=== What is required ===
Starting with the line that contains "volume: 10.0 Å³ per atom" and stopping after the line that contains "Ba6RhP2I3 (space group", copy the entries below exactly. Include nothing else.

=== Available records ===
Computed values

We ran HSE06 on CuMoTi2 (P4/mmm) (in the Ti2MoAl lattice) and found that its calculated bandgap is 0.00 eV.

When Zn6ZrLa (P-6m2) is calculated with HISS+SOC, the calculated bandgap is 0.00 eV.

We ran HSE06 on La2TeS (R3m) and found that its calculated bandgap is 0.00 eV.

We ran DSH on MgZnO2 (P63mc) and found that its calculated bandgap is 4.84 eV. When MgZnO2 (alloy, P63mc) is measured, the band gap is 4.5 eV (film).

We ran SCAN on BaGa3Si (I4mm) and found that its calculated bandgap is 0.00 eV.

We ran evGW0@r²SCAN on BaLiP (P63/mmc) and found that its calculated bandgap is 1.84 eV.

We ran HSE06+D3(BJ) on SrMnAs (P4/nmm) (remark: not the ground state; doubtful: it relaxed to a cell whose proportions differ from the given one's by over 8%) and found that its calculated bandgap is 0.00 eV.

When HfSnSiGeO7 (P1) is calculated with PBEsol, the calculated bandgap is 2.95 eV.

When Heusler InCu2Sc (+2% equibiaxial strain in (001), other strain components zero) is calculated with HSE06, the calculated bandgap is 0.00 eV.

When SnNi10Sb (C2/m) is calculated with r2SCAN, the calculated bandgap is 0.00 eV.

We ran r²SCAN+SOC on Nb2B (R3m) (in the Zr2B lattice) and found that its calculated bandgap is 0.00 eV.

When ZnAu2SiSe2Te2 (C2) is calculated with AM05, the calculated bandgap is 1.37 eV.

We ran HSE06 on Al2Ag2Se3Te (C2) and found that its calculated bandgap is 2.17 eV.

When BaCaBiF (P4/nmm) is calculated with LDA, the calculated bandgap is 0.90 eV.

When Sc2LaH3At6 (Cm) is calculated with r2SCAN, the calculated bandgap is 2.25 eV.

When ScLiS2 (P3m1) is calculated with LDA, the calculated bandgap is 1.71 eV.

We ran PBEsol+SOC on AgCu (Fd-3m) (in the PdAg lattice) and found that its calculated bandgap is 0.00 eV.

When LiRuF6 (P312) (+3% biaxial strain in the (11-20) plane, other dimensions held) is calculated with DD-PBE0, the calculated bandgap is 6.31 eV.

We ran HSEsol on B2CS (I-42d) and found that its calculated bandgap is 2.13 eV.

We ran HSE06+D3(BJ) on ZnSb2Se (R3m) and found that its calculated bandgap is 0.40 eV.

We ran r²SCAN+D3(BJ) on NbTaO2Br4I2 (Cm) (uniaxial strain ε = +1.6% along [001]) and found that its calculated bandgap is 1.15 eV.

We ran DD-RSH-CAM on Al3GaAs3Sb (Cm) and found that its calculated bandgap is 1.64 eV.

We ran HSE06 on MgCdSi2As4 (I-4) (+2.4% uniaxial strain along [110]) and found that its calculated bandgap is 1.73 eV.

We ran HSE06 on PtHfSi (F-43m) and found that its calculated bandgap is 1.73 eV.

We ran HSE06 on RhYS (F-43m) and found that its calculated bandgap is 0.30 eV.

When B-type scandium(III) oxide (C2/m) (uniaxial strain ε = +0.75% along [001]) is calculated with HISS, the calculated bandgap is 6.07 eV. In experiments on unstrained Sc2O3 (cubic, Ia-3), the band gap is 6.0 eV.

We ran WC on BeOsSn (I4mm) and found that its calculated bandgap is 0.00 eV.

We ran HSE06 on Ag3Pd4 (I4/mmm) (in the Au4Ag3 lattice) and found that its calculated bandgap is 0.00 eV.

We ran LAK on Al2GaInN4 (Amm2) and found that its calculated bandgap is 2.49 eV.

We ran PBEsol on magnesium cyanamide (R-3m) (-3% uniaxial deformation along [11-20], cell otherwise fixed) and found that its calculated bandgap is 3.45 eV.

We ran LDA on GaTi2N (R-3m) (+1.5% shear, axes [1-100] and [0001]) and found that its calculated bandgap is 0.00 eV.

When Cs2ThCl4I2 (C2/m) is calculated with PBEsol, the calculated bandgap is 3.99 eV.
Within r2SCAN, Ru2PbSrO6 in I4/mmm is found to have a net magnetic moment μ of 0.40 μB/atom.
DFT results

## FeTi2S4 [C2/m]
LDA results
volume: 14.3 Å³ per atom

## tetragonal GeSi5N8 [I-4]
SevenNet-l3i5 (machine-learned potential) results
volume: 10.0 Å³ per atom

## N-melilite (Y2Si3N4O3)
MACE-MPA-0 (machine-learned potential) results
volume: 12.0 Å³ per atom

## tetragonal Ni9GaAl2 [P4/mmm]
SevenNet-l3i5 (machine-learned potential) results
volume: 11.3 Å³ per atom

VMoCoPt (space group Pmmm) / r2SCAN meta-GGA / interband imaginary permittivity ε″ at 3 eV 26 / interband imaginary permittivity ε″ at 5 eV 8.2
RhPd4Cu5 (space group P4/mmm) / r2SCAN meta-GGA / mean atomic volume 13 Å^3/atom
Sc6CBi2 (space group Fm-3m) / r2SCAN meta-GGA / Sc-projected spin moment magnitude from a calculation with spin-orbit coupling 0.34 Bohr magnetons / total spin magnetic moment with spin-orbit coupling 4.50 μB per formula unit
Ba6RhP2I3 (space group C2/m) / r²SCAN+rVV10 / conduction-band effective mass 1.30 mₑ
Pd3In8Ga (space group Pm-3m) / r2SCAN meta-GGA / lightness in the CIE L*a*b* color space 88 / redness (a*) 0.00 / CIELAB yellow-blue coordinate b* -2 / CIELAB chroma C* 2
Sc2Pd5Au (space group Pbam) / r2SCAN meta-GGA / 450 nm reflectance 70 % / 550 nm reflectance 62 % / 633 nm reflectance 58 % / 650 nm reflectance 57 %
Mg2Pt3Zn4 (space group C2/m) / r2SCAN meta-GGA / number of electrons in occupied 5d states per Pt atom 9.4 / mean energy of the filled platinum 5d states measured from the Fermi level -3.42 eV / number of electrons in occupied 3d states per Zn atom 10 / mean energy of the filled zinc 3d states measured from the Fermi level -7.58 eV
YCoAl5 (space group P4/mmm) / r2SCAN meta-GGA / interband imaginary permittivity ε″ at 3 eV 17 / interband imaginary permittivity ε″ at 5 eV 10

Crystal & Space group & Case & Theory & Surface formation energy [J/m^2] \\
\hline
YCrB4 & Pbam & (0 4 1)-oriented surface & r2SCAN+rVV10 & 2.9 \\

Computed values

Formula  Case  Theory  Remark  Quadrupole coupling C_Q of ⁷¹Ga [MHz]  Field-gradient asymmetry η
a-InGaZnO4 (low density, 5.53 g/cc)  Ga atom (bonded to 4 O; 3.42 Å from the defect) at interstitial H (charge +1; as a hydroxyl; nearest metals Zn at 2.3 Å, Zn at 2.4 Å, In at 2.5 Å, Ga at 2.7 Å and Ga at 3.4 Å)  DFT-r2SCAN  such values missed their lab check; a learned potential made the glass  -8.3  0.59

DFT results

| Formula | Space group | Method | Average distance from Au to its 7 nearest neighbors [angstrom] | Average distance from Pt to its 7 nearest neighbors [angstrom] |
|---|---|---|---|---|
| Ni2PtAuBi6 | Pm | DFT-r2SCAN | 3.028 | 2.902 |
{"compound": "gaseous InClI", "system": "name: chloroiodoindium", "method": "ωB97M-V//ωB97X-D3(BJ)", "In 5s character of the orbital vacated on vertical ionization [%]": 37, "I 5p character of the orbital vacated on vertical ionization [%]": 27, "In 5p character of the orbital vacated on vertical ionization [%]": 16, "Cl 3p character of the orbital vacated on vertical ionization [%]": 15, "contribution from outside the free atoms' occupied shells to the orbital emptied by vertical ionisation [%]": 5, "rms radius of the hole orbital for vertical ionization [Å]": 2.2}
{"compound": "gaseous InClBr", "system": "name: bromochloroindium", "method": "ωB97M-V//ωB97X-D3(BJ)", "In 5s character of the orbital vacated on vertical ionization [%]": 41, "Br 4p character of the orbital vacated on vertical ionization [%]": 22, "Cl 3p character of the orbital vacated on vertical ionization [%]": 16, "In 5p character of the orbital vacated on vertical ionization [%]": 16, "contribution from outside the free atoms' occupied shells to the orbital emptied by vertical ionisation [%]": 6, "rms radius of the hole orbital for vertical ionization [Å]": 2.1}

Simulation summary

With DFT-r2SCAN, we obtain for ZnGa2O2 (space group P21/c) a net magnetic moment μ of 0.0 μB/atom. With DFT-r2SCAN, we obtain for Hf₂Mn₃Al (space group No. 194) (without spin polarization) an enthalpy of formation of -0.1 eV/atom. Calculations on SnNbO₃ (space group No. 2) with r²SCAN+rVV10 yield a computed smallest direct band-gap energy Eg,dir of 0.60 eV. With DFT-r2SCAN, we obtain for the (121) surface of VFe2B4 (space group Immm) an electron work function of 4.8 eV. Calculations on Mg₂(SO₄)S (space group No. 33) with DFT-r2SCAN yield an average volume per atom of 16 Å3/atom. With DFT-r2SCAN, we obtain for Tc₂Be₁₇ (space group No. 166) an average volume per atom of 8 Å3/atom. Calculations on Mg₂VO₄ (space group No. 8) (compare: mixture) with PBEsol against the same mixture relaxed again yield a ΔE vs. competing-phase mixture (PBEsol) of 109 meV atom⁻¹. With DFT-HSE06, we obtain for La2Tc3O9 (space group Imma) a computed band-gap energy of 2.5 eV. Calculations on MnGa₃O₆ (space group No. 2) with r²SCAN+U yield an enthalpy of formation of -2.1 eV/atom. Calculations on Ti₁₁Co₂NiC₁₁ (space group No. 123) with DFT-r2SCAN yield an average volume per atom of 10 Å3/atom. Calculations on SrAcFeTaO₆ (space group No. 1) with r²SCAN+U yield a ρ of 8.11 g/cm³ and an E_hull (compound itself excluded from the hull) of 7 meV atom⁻¹. Calculations on BaLu₂S₄ (space group No. 62) with an optimally tuned hybrid (PBE-based, with a spin-orbit correction) yield an excess of the minimum direct energy gap over Eg as predicted by the optimally tuned hybrid of 0.00 eV.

Simulation summary

According to HSEsol, Hf₂NbGa₂ (P4/mbm) has a density of states within about 0.2 eV of the Fermi level of 0.638 states/eV per atom.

r2SCAN+rVV10 gives the (100) surface of antipolar orthorhombic (Pbca) ZrO2 (long axis a, bare, lowest termination found) (remark: not checked against measurements) a surface energy of 2.00 J/m².
r2SCAN+rVV10 gives the (100) face of HfO2 in the monoclinic P21/c phase (bare, lowest termination found) (remark: not checked against measurements) a surface energy of 2.20 J/m².
r2SCAN+rVV10 predicts that the (-111) face of Hf0.5Zr0.5O2 in the monoclinic P21/c phase (with water at a chemical potential of -1.5 eV from a free molecule's energy at 0 K, lowest termination found) (remark: this method missed its lab check) has a surface energy of 1.37 J/m².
Simulation summary

compound	space group	system	method	result
Ta2Nb2W7Mo	P3m1, #156	neutral Nb-site vacancy (14-fold site), 36-atom supercell, elemental reference states	PBEsol	ΔEf 4.4 eV
Ba6PtS5	C2/m, #12	Cl substitutional on S (site 3 of 3), 1 out of 15	PBEsol	ΔE_sub 0.1 eV
CuZnBi	F-43m, #216	(110) surface, slab thickness = 8.7 Å	HSE06	average DOS within approximately ±0.2 eV of the Fermi level 0.102 states/eV per atom
Nb2IrAl3	P63/mmc	(10-10) surface, 4.5 Å film	r²SCAN+SOC	E_vac − EF 3.8 eV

Simulation summary

- dicobalt boride (Co2B) (space group I4/mcm), ε_biax = -1.2% in the (001) plane: PBEsol net magnetization 0.60 μB/atom [experiment: unstrained Co2B (Al2Cu type, I4/mcm): saturation moment per atom = 0.507 μB (bulk magnetic measurements)]
- Rb3SbF6 (space group R3), ε_biax = -2% in the (0001) plane: PBEsol cell volume per atom 20.4 Å³/atom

Computed values

Q: What does r2SCAN give for Zn2Si2AsP3 (space group C2)?
A: The ΔHf is -0.37 eV atom⁻¹.

Task: estimate the r2SCAN result for Ni4P2Zr (space group #136).
Answer: ΔHf -0.84 eV atom⁻¹

Task: estimate the HSEsol result for Cu2Ga2SeTe3 (space group #5).
Answer: ΔHf -0.45 eV atom⁻¹

Q: What does PBEsol give for Ag2S3Si (space group #14)?
A: The ΔHf is -0.38 eV atom⁻¹.

Q: What does r2SCAN give for CaCdSn (space group #189)?
A: The ΔHf is -0.58 eV atom⁻¹.

Task: estimate the HSEsol result for Bi2NbO9SmTi (space group #4).
Answer: ΔHf -2.58 eV atom⁻¹

Q: What does r2SCAN give for rock-salt tin arsenide?
A: The ΔHf is -0.05 eV atom⁻¹.

Task: estimate the r2SCAN+rVV10 result for Ca5Al2Bi6 (space group Pbam).
Answer: ΔHf -0.76 eV atom⁻¹

Task: estimate the PBEsol result for Au2InTi (space group #225).
Answer: ΔHf -0.33 eV atom⁻¹

Task: estimate the r2SCAN result for In3Mg4 (space group #71).
Answer: ΔHf -0.12 eV atom⁻¹

Task: estimate the r2SCAN+rVV10 result for GaLaMg (space group #189).
Answer: ΔHf -0.54 eV atom⁻¹

Measurements on ZrO2 (monoclinic, P21/c) find a formation enthalpy of -258.5 kcal/mol, or -3.737 eV/atom (298 K).
Task: estimate the r2SCAN+rVV10 result for zirconia (space group #29).
Answer: ΔHf -3.79 eV atom⁻¹

Task: estimate the r2SCAN+rVV10 result for GaNi3Te2 (space group #194).
Answer: ΔHf -0.31 eV atom⁻¹

Task: estimate the r2SCAN result for MnNi2 (space group #141).
Answer: ΔHf -0.19 eV atom⁻¹

Q: What does HSE06 give for As2Mg2Zn (space group #156)?
A: The ΔHf is -0.58 eV atom⁻¹.

Q: What does r2SCAN give for NPdV2 (space group #194)?
A: The ΔHf is -0.81 eV atom⁻¹.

Task: estimate the DFT-PBEsol result for K2PdF6 in Fm-3m.
Answer: volume 15.6 A^3/atom
Experimentally, K2PdF6 (P-3m1) has a volume of 14.68 Å³/atom (diffraction).

Q: What does SevenNet-l3i5 (machine-learned potential) give for HfO₈Ta₃ in #71?
A: The volume is 12.2 A^3/atom.

Q: What does DFT-PBE give for cobalt(II) oxide in #131?
A: The volume is 9.7 A^3/atom.
Experimentally, CoO (Fm-3m) has a volume of 9.68 Å³/atom (diffraction).

Task: estimate the DFT-PBE result for ordered Hf₀.₂₅Zr₀.₇₅O₂ in #3.
Answer: volume 12.7 A^3/atom

Q: What does DFT-PBEsol give for B2 AuMg?
A: The volume is 17.2 A^3/atom.
Measurements on it find a volume of 17.31 Å³/atom (diffraction).

Task: estimate the MACE-MPA-0 (machine-learned potential) result for K3TaNb2O9 in Cm (+1% biaxial strain in the (100) plane).
Answer: volume 13.7 A^3/atom

Task: estimate the DFT-PBE result for HfO₆Pb₂Sn in #160.
Answer: volume 14.5 A^3/atom

Task: estimate the LAK result for magnesium metasilicate in #8.
Answer: volume 10.3 A^3/atom
As measured, MgSiO3 (Pbca) has a volume of 10.42 Å³/atom (diffraction).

First-principles data

rhombohedral barium arsenate (Ba₃(AsO₄)₂) [R3̄m, no. 166] was studied in diffusion Monte Carlo on cohesion (with LDA's fixed nodes), where its DMC atomization energy per atom equals 5.17 eV atom⁻¹. orthorhombic LiCaN [Pnma, no. 62] was studied in diffusion Monte Carlo on cohesion (with LDA's fixed nodes), where its DMC atomization energy per atom equals 3.49 eV atom⁻¹. Within diffusion Monte Carlo on cohesion (with LDA's fixed nodes), monoclinic chlorine trifluoride oxide (ClOF₃) [Cm, no. 8] is found to have a DMC atomization energy per atom of 1.54 eV atom⁻¹. tetragonal rubidium tetrafluoroaluminate (RbAlF₄) [P4/mbm, no. 127] was studied in diffusion Monte Carlo on cohesion (with LDA's fixed nodes), where its DMC atomization energy per atom equals 5.00 eV atom⁻¹. Within diffusion Monte Carlo on cohesion (with LDA's fixed nodes), orthorhombic B₆Se [Pmna, no. 53] is found to have a DMC atomization energy per atom of 5.72 eV atom⁻¹. orthorhombic iodine monobromide (IBr) [Cmcm, no. 63] was studied in diffusion Monte Carlo on cohesion (with LDA's fixed nodes), where its DMC atomization energy per atom equals 1.35 eV atom⁻¹. rhombohedral KAgF₆ [R3̄, no. 148] was studied in diffusion Monte Carlo on cohesion (with LDA's fixed nodes), where its DMC atomization energy per atom equals 2.27 eV atom⁻¹. trigonal CaBePH [P3m1, no. 156] was studied in diffusion Monte Carlo on cohesion (with LDA's fixed nodes), where its DMC atomization energy per atom equals 3.60 eV atom⁻¹.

=== Reply ===
volume: 10.0 Å³ per atom

## N-melilite (Y2Si3N4O3)
MACE-MPA-0 (machine-learned potential) results
volume: 12.0 Å³ per atom

## tetragonal Ni9GaAl2 [P4/mmm]
SevenNet-l3i5 (machine-learned potential) results
volume: 11.3 Å³ per atom

VMoCoPt (space group Pmmm) / r2SCAN meta-GGA / interband imaginary permittivity ε″ at 3 eV 26 / interband imaginary permittivity ε″ at 5 eV 8.2
RhPd4Cu5 (space group P4/mmm) / r2SCAN meta-GGA / mean atomic volume 13 Å^3/atom
Sc6CBi2 (space group Fm-3m) / r2SCAN meta-GGA / Sc-projected spin moment magnitude from a calculation with spin-orbit coupling 0.34 Bohr magnetons / total spin magnetic moment with spin-orbit coupling 4.50 μB per formula unit
Ba6RhP2I3 (space group C2/m) / r²SCAN+rVV10 / conduction-band effective mass 1.30 mₑ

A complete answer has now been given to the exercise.